For decades, American companies prided themselves on constantly teaching their employees new tricks -- offering apprenticeships, training programs, and other initiatives to expand job skills. Doing so helped companies adapt to changing strategies and new technologies, and, for blue-chip brands like IBM and GE during their glory years, re-training often promised a lifetime of secure, successful employment. In the 1970s, according to a study by the Wharton School, young employees received an average of 2.5 weeks of training every year.
In recent years, however, re-training has fallen on hard times. As recently as 2008, 55% of U.S. companies were investing in cross-training employees to develop new skills, according to survey from the Society for Human Resource Management. By 2011, that number was down to 43%; today, it’s 38% and likely headed lower.
The Re-Training Decline
So what gives? A few things. First, the blistering pace of technology change has ratcheted up a constant need for new skills in the marketplace. Second, recent economic recessions and tech-driven boom-and-bust periods have encouraged a perpetual cycle of layoffs followed by re-hiring, while training programs fell by the wayside. Third, in the era of a "free agent" labor force, companies don’t want to re-invest in employees’ skills when they’re likely to jump ship before the company sees any fruits of said investment.
Yet the smartest companies, according to many training experts and economists, are those who remain committed to a "build, not buy" mentality about developing a top-notch workforce -- those that resist the temptation to blame the economy or a "skills gap" for their struggles to find good people. As Wharton School professor Peter Cappelli (author of Why Good People Can’t Find Good Jobs) explained recently, "companies need to stop pinning so much of the blame on our nation's education system.

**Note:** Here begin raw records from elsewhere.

Formula; Symmetry; Method; Result
CrCo2Rh9; P4/mmm; r2SCAN; "Drude plasma energy ħΩ_p 5.99 eV; square root of the mean-square Fermi velocity 4.58 ×10⁵ m/s; ρλ 6.86 ×10⁻¹⁶ Ω m²; smallest intraband plasma frequency 5.90 eV; maximum plasma energy ħω_p 6.16 eV; ρ_0λ along the best axis 6.46 ×10⁻¹⁶ Ω m²"
Pt3CuB; R-3m; r2SCAN; "Drude plasma energy ħΩ_p 5.26 eV; square root of the mean-square Fermi velocity 5.40 ×10⁵ m/s; ρλ 11.0 ×10⁻¹⁶ Ω m²; smallest intraband plasma frequency 5.18 eV; maximum plasma energy ħω_p 5.29 eV; ρ_0λ along the best axis 10.7 ×10⁻¹⁶ Ω m²"
Ag5AuZn4; C2/m; r2SCAN; "Drude plasma energy ħΩ_p 6.03 eV; square root of the mean-square Fermi velocity 9.80 ×10⁵ m/s; ρλ 14.0 ×10⁻¹⁶ Ω m²; smallest intraband plasma frequency 5.70 eV; maximum plasma energy ħω_p 6.33 eV; ρ_0λ along the best axis 12.0 ×10⁻¹⁶ Ω m²"
Cr5Si3; I4/mcm; r2SCAN; "Drude plasma energy ħΩ_p 1.35 eV; square root of the mean-square Fermi velocity 1.23 ×10⁵ m/s; ρλ 36.3 ×10⁻¹⁶ Ω m²; smallest intraband plasma frequency 1.01 eV; maximum plasma energy ħω_p 1.86 eV; ρ_0λ along the best axis 21.2 ×10⁻¹⁶ Ω m²"
FrZnBi; P-6m2; r²SCAN+rVV10; "Drude plasma energy ħΩ_p 0.62 eV; square root of the mean-square Fermi velocity 6.17 ×10⁵ m/s; smallest intraband plasma frequency 0.06 eV; maximum plasma energy ħω_p 0.76 eV; ρ_0λ along the best axis 803 ×10⁻¹⁶ Ω m²"
Ta4NbRu; Cmmm; r2SCAN; "Drude plasma energy ħΩ_p 5.65 eV; square root of the mean-square Fermi velocity 5.59 ×10⁵ m/s; ρλ 9.37 ×10⁻¹⁶ Ω m²; smallest intraband plasma frequency 4.10 eV; maximum plasma energy ħω_p 6.30 eV; ρ_0λ along the best axis 7.39 ×10⁻¹⁶ Ω m²"
Sr2IrCu; R3m; r²SCAN+rVV10; "Drude plasma energy ħΩ_p 2.33 eV; square root of the mean-square Fermi velocity 3.34 ×10⁵ m/s; ρλ 39.4 ×10⁻¹⁶ Ω m²; smallest intraband plasma frequency 2.10 eV; maximum plasma energy ħω_p 2.74 eV; ρ_0λ along the best axis 39.1 ×10⁻¹⁶ Ω m²"
Ag2GaAl2; P-3m1; r2SCAN; "Drude plasma energy ħΩ_p 7.05 eV; square root of the mean-square Fermi velocity 9.49 ×10⁵ m/s; ρλ 10.3 ×10⁻¹⁶ Ω m²; smallest intraband plasma frequency 5.76 eV; maximum plasma energy ħω_p 7.62 eV; ρ_0λ along the best axis 9.13 ×10⁻¹⁶ Ω m²"
La2IrAg; P21/m; r2SCAN; "Drude plasma energy ħΩ_p 3.43 eV; square root of the mean-square Fermi velocity 4.31 ×10⁵ m/s; ρλ 19.2 ×10⁻¹⁶ Ω m²; smallest intraband plasma frequency 3.02 eV; maximum plasma energy ħω_p 4.00 eV; ρ_0λ along the best axis 14.9 ×10⁻¹⁶ Ω m²"
Pt2SbTe; R3m; r²SCAN+rVV10; "Drude plasma energy ħΩ_p 6.53 eV; square root of the mean-square Fermi velocity 9.49 ×10⁵ m/s; ρλ 11.4 ×10⁻¹⁶ Ω m²; smallest intraband plasma frequency 4.89 eV; maximum plasma energy ħω_p 7.21 eV; ρ_0λ along the best axis 9.49 ×10⁻¹⁶ Ω m²"
NaEuPd2Sn4; Amm2; r2SCAN; "Drude plasma energy ħΩ_p 4.41 eV; square root of the mean-square Fermi velocity 6.48 ×10⁵ m/s; ρλ 17.3 ×10⁻¹⁶ Ω m²; smallest intraband plasma frequency 4.20 eV; maximum plasma energy ħω_p 4.54 eV; ρ_0λ along the best axis 15.9 ×10⁻¹⁶ Ω m²"
Mo2CoRh5; Amm2; r2SCAN; "Drude plasma energy ħΩ_p 2.72 eV; square root of the mean-square Fermi velocity 2.27 ×10⁵ m/s; ρλ 18.7 ×10⁻¹⁶ Ω m²; smallest intraband plasma frequency 2.32 eV; maximum plasma energy ħω_p 3.13 eV; ρ_0λ along the best axis 14.5 ×10⁻¹⁶ Ω m²"
Ti2PdSn; P4/mmm; r2SCAN; "Drude plasma energy ħΩ_p 4.29 eV; square root of the mean-square Fermi velocity 4.64 ×10⁵ m/s; ρλ 13.4 ×10⁻¹⁶ Ω m²; smallest intraband plasma frequency 3.33 eV; maximum plasma energy ħω_p 4.69 eV; ρ_0λ along the best axis 11.5 ×10⁻¹⁶ Ω m²"
Ba3Ga3Si2; Cmcm; r2SCAN; "Drude plasma energy ħΩ_p 2.16 eV; square root of the mean-square Fermi velocity 4.30 ×10⁵ m/s; ρλ 47.6 ×10⁻¹⁶ Ω m²; smallest intraband plasma frequency 1.24 eV; maximum plasma energy ħω_p 3.16 eV; ρ_0λ along the best axis 23.8 ×10⁻¹⁶ Ω m²"
Ta3Mo4; R-3m; r2SCAN; "Drude plasma energy ħΩ_p 6.23 eV; square root of the mean-square Fermi velocity 7.53 ×10⁵ m/s; ρλ 9.85 ×10⁻¹⁶ Ω m²; smallest intraband plasma frequency 5.69 eV; maximum plasma energy ħω_p 6.49 eV; ρ_0λ along the best axis 9.17 ×10⁻¹⁶ Ω m²"
Y5Bi4As; I4/mmm; r²SCAN+rVV10; "Drude plasma energy ħΩ_p 1.72 eV; square root of the mean-square Fermi velocity 5.46 ×10⁵ m/s; ρλ 94.6 ×10⁻¹⁶ Ω m²; smallest intraband plasma frequency 1.69 eV; maximum plasma energy ħω_p 1.78 eV; ρ_0λ along the best axis 86.8 ×10⁻¹⁶ Ω m²"
SrPtGa6; P4/mmm; r2SCAN; "Drude plasma energy ħΩ_p 5.36 eV; square root of the mean-square Fermi velocity 9.06 ×10⁵ m/s; ρλ 16.1 ×10⁻¹⁶ Ω m²; smallest intraband plasma frequency 3.67 eV; maximum plasma energy ħω_p 6.03 eV; ρ_0λ along the best axis 12.8 ×10⁻¹⁶ Ω m²"
Ba2In3Ge; Cm; r2SCAN; "Drude plasma energy ħΩ_p 2.51 eV; square root of the mean-square Fermi velocity 4.44 ×10⁵ m/s; ρλ 36.2 ×10⁻¹⁶ Ω m²; smallest intraband plasma frequency 1.85 eV; maximum plasma energy ħω_p 3.11 eV; ρ_0λ along the best axis 25.3 ×10⁻¹⁶ Ω m²"
Sc6AuZn3; P21/m; r2SCAN; "Drude plasma energy ħΩ_p 1.52 eV; square root of the mean-square Fermi velocity 1.72 ×10⁵ m/s; ρλ 39.4 ×10⁻¹⁶ Ω m²; smallest intraband plasma frequency 1.42 eV; maximum plasma energy ħω_p 1.69 eV; ρ_0λ along the best axis 34.5 ×10⁻¹⁶ Ω m²"
Co5Ir3; Cmmm; r2SCAN; "Drude plasma energy ħΩ_p 5.67 eV; square root of the mean-square Fermi velocity 4.40 ×10⁵ m/s; ρλ 7.66 ×10⁻¹⁶ Ω m²; smallest intraband plasma frequency 5.31 eV; maximum plasma energy ħω_p 6.27 eV; ρ_0λ along the best axis 6.50 ×10⁻¹⁶ Ω m²"
La4O3N; Pm-3m; r2SCAN; "Drude plasma energy ħΩ_p 5.50 eV; square root of the mean-square Fermi velocity 7.37 ×10⁵ m/s; ρλ 12.2 ×10⁻¹⁶ Ω m²"
Sc2MnGeC; P4/mmm; r2SCAN; "Drude plasma energy ħΩ_p 1.68 eV; square root of the mean-square Fermi velocity 3.48 ×10⁵ m/s; ρλ 66.1 ×10⁻¹⁶ Ω m²; smallest intraband plasma frequency 1.55 eV; maximum plasma energy ħω_p 1.90 eV; ρ_0λ along the best axis 52.2 ×10⁻¹⁶ Ω m²"
Y5PdIn2; Pbam; r2SCAN; "Drude plasma energy ħΩ_p 1.84 eV; square root of the mean-square Fermi velocity 2.26 ×10⁵ m/s; ρλ 35.1 ×10⁻¹⁶ Ω m²; smallest intraband plasma frequency 1.48 eV; maximum plasma energy ħω_p 2.03 eV; ρ_0λ along the best axis 30.2 ×10⁻¹⁶ Ω m²"
Y2Pt5Cu5; Pmmm; r2SCAN; "Drude plasma energy ħΩ_p 4.12 eV; square root of the mean-square Fermi velocity 5.24 ×10⁵ m/s; ρλ 16.0 ×10⁻¹⁶ Ω m²; smallest intraband plasma frequency 3.50 eV; maximum plasma energy ħω_p 5.11 eV; ρ_0λ along the best axis 11.1 ×10⁻¹⁶ Ω m²"
SrMgPd2Zn2; P-3m1; r2SCAN; "Drude plasma energy ħΩ_p 5.64 eV; square root of the mean-square Fermi velocity 7.93 ×10⁵ m/s; ρλ 13.0 ×10⁻¹⁶ Ω m²; smallest intraband plasma frequency 4.05 eV; maximum plasma energy ħω_p 6.28 eV; ρ_0λ along the best axis 10.8 ×10⁻¹⁶ Ω m²"
Hf6IrAl2; P-62m; r2SCAN; "Drude plasma energy ħΩ_p 3.74 eV; square root of the mean-square Fermi velocity 3.55 ×10⁵ m/s; ρλ 13.6 ×10⁻¹⁶ Ω m²; smallest intraband plasma frequency 2.17 eV; maximum plasma energy ħω_p 5.71 eV; ρ_0λ along the best axis 6.73 ×10⁻¹⁶ Ω m²"
Zn4InSe5; R3m; r²SCAN+rVV10; "Drude plasma energy ħΩ_p 0.50 eV; square root of the mean-square Fermi velocity 1.49 ×10⁵ m/s; ρλ 352 ×10⁻¹⁶ Ω m²; smallest intraband plasma frequency 0.17 eV; maximum plasma energy ħω_p 0.61 eV; ρ_0λ along the best axis 241 ×10⁻¹⁶ Ω m²"
Ti4C2BiS; P-6m2; r2SCAN; "Drude plasma energy ħΩ_p 4.10 eV; square root of the mean-square Fermi velocity 4.58 ×10⁵ m/s; ρλ 15.6 ×10⁻¹⁶ Ω m²; smallest intraband plasma frequency 2.35 eV; maximum plasma energy ħω_p 4.74 eV; ρ_0λ along the best axis 11.8 ×10⁻¹⁶ Ω m²"
ZrNi5Zn7; Imm2; r2SCAN; "Drude plasma energy ħΩ_p 3.48 eV; square root of the mean-square Fermi velocity 3.32 ×10⁵ m/s; ρλ 14.7 ×10⁻¹⁶ Ω m²; smallest intraband plasma frequency 2.69 eV; maximum plasma energy ħω_p 4.33 eV; ρ_0λ along the best axis 10.5 ×10⁻¹⁶ Ω m²"
CaLaAu4; I-4m2; r2SCAN; "Drude plasma energy ħΩ_p 3.55 eV; square root of the mean-square Fermi velocity 5.19 ×10⁵ m/s; ρλ 23.3 ×10⁻¹⁶ Ω m²; smallest intraband plasma frequency 3.34 eV; maximum plasma energy ħω_p 3.93 eV; ρ_0λ along the best axis 19.9 ×10⁻¹⁶ Ω m²"
Y3ZrPt12; P4/mmm; r2SCAN; "Drude plasma energy ħΩ_p 3.99 eV; square root of the mean-square Fermi velocity 4.18 ×10⁵ m/s; ρλ 15.1 ×10⁻¹⁶ Ω m²; smallest intraband plasma frequency 3.66 eV; maximum plasma energy ħω_p 4.15 eV; ρ_0λ along the best axis 13.7 ×10⁻¹⁶ Ω m²"
Pd7Ge2Sb; I4/mmm; r2SCAN; "Drude plasma energy ħΩ_p 4.94 eV; square root of the mean-square Fermi velocity 6.60 ×10⁵ m/s; ρλ 14.0 ×10⁻¹⁶ Ω m²; smallest intraband plasma frequency 4.67 eV; maximum plasma energy ħω_p 5.08 eV; ρ_0λ along the best axis 13.2 ×10⁻¹⁶ Ω m²"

They need to drop the idea of finding perfect candidates and look for people who could do the job with a bit of training and practice."
Here are a few ways that companies can re-invest in their own employees -- with low risk and high reward:
1. Put Good People in "Stretch Roles"
Bill Cushard, a Colorado-based author, blogger, learning experience designer and facilitator, argues that the benefits of retraining -- both to the individual as well as the company -- usually outweigh costs and risks. "The best way to learn is to put someone in a stretch role and support them," Cushard says. "And what better message to send to employees than, ’We see these skills as required for our future, and we think you are the people to learn these new skills to get us to our future and here's how we are going to support you.’ I think companies need to put people in stretch roles more. We all know people who are under-utilized in their organizations because management is stuck in the mindset that a person can only do a specific job and nothing else. That’s why many employees quit."
2. Try Informal Apprenticeships
Want to take a step beyond just adding a "stretch role"? Consider an apprenticeship, which needn’t be part of an expensive formal program with testing and certifications -- employees can simply be assigned to take on a larger role at a lower salary under someone’s supervision until they are deemed to have mastered the gig. As Capelli adds, "accounting firms, law firms and professional-services firms have long operated this way, and have made lots of money off their young associates."
3. Partner with Colleges to Fill Your Skill Gaps
Don’t have the budget to invest in a training program -- online or offline? Consider teaming up with community colleges or universities, which, as Cappelli explains, "have proved to be good partners with employers by tailoring very applied course work to the specific needs of the employer." The strategy can work not just for existing employees looking to upgrade skills, but for outside job candidates as well.